The direction to open the doors of the NDA to women is more than symbolic. Taken together with the Centre’s decision to admit girls to Sainik Schools across the country, it lays a roadmap for substantive change.

The Supreme Court has allowed women to sit for the National Defence Academy (NDA) entrance exam this year — one more instance of the court pushing the armed forces towards acknowledging its blind spot on gender discrimination, and taking steps to correct its equity deficit. Last year, the SC had similarly asked the government to grant permanent commission to women officers of the army serving under the Short Service Commission. Till now, women were eligible for entry into the army through the Officers’ Training Academy and Indian Military Academy. The NDA, which recruits cadets fresh out of school (between the ages of 16 and 19), remained an all-male bastion. This, said the additional solicitor-general appearing for the Union government and the Indian Army, was a policy decision. Justice S K Kaul pointed out that such a policy was premised on “gender discrimination”.

Even if an interim order, the direction to open the doors of the NDA to women is more than symbolic. Taken together with the Centre’s decision to admit girls to Sainik Schools across the country, it lays a roadmap for substantive change. It has the potential of attracting more women to professional life in the military. It creates a wider pool of girls and young women trained for long, ambitious careers in the uniformed services. It also throws up the exciting possibility of a more inclusive re-engineering of the institutions of the armed forces, which, by design and without apology, are conceived of as default male spaces, with women as unnecessary appendages.

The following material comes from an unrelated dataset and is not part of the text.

Properties predicted by machine learning for possibly hypothetical materials

When TiGa4O8 (space group C2/m, #12) is calculated with ML-r2SCAN+U (remark: without LO-TO splitting), the highest optical phonon frequency at Γ is 800 cm⁻¹.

For instance, among the condescending arguments submitted last year against offering permanent commission to women officers in Ministry of Defence vs Babita Puniya & Others, was the fear that women may not be suited to the military life as “they must deal with pregnancy, motherhood and domestic obligations towards children and families”. That they lack the physical capability for combat; that they might struggle if deployed in areas with “minimal facility for habitat and hygiene” — and, finally, that an all-male environment would have to moderate itself in the presence of women. This, the court archly pointed out, was a “whole baseless line of submissions solemnly made to detract from the vital role played by women SSC officers in the line of duty.”

Of course, the infusion of women cadets might bring some challenges of infrastructure to both Sainik Schools and the NDA. Training modules will have to be tweaked, more women teachers hired, hostels set up and gender sensitisation programmes put in place. But this is urgent, necessary work if institutions are to comply with constitutional requirements of non-discrimination and equality. As the long legal battles for equal opportunities in the Indian army illustrate, the change calls not just for a reset of infrastructure but of attitudes. The country as a whole, must set its goals higher than the aims of programmes such as “Beti Bachao, Beti Padhao”. The defence establishment must walk the talk in giving women their due as equal citizens of a constitutional democracy.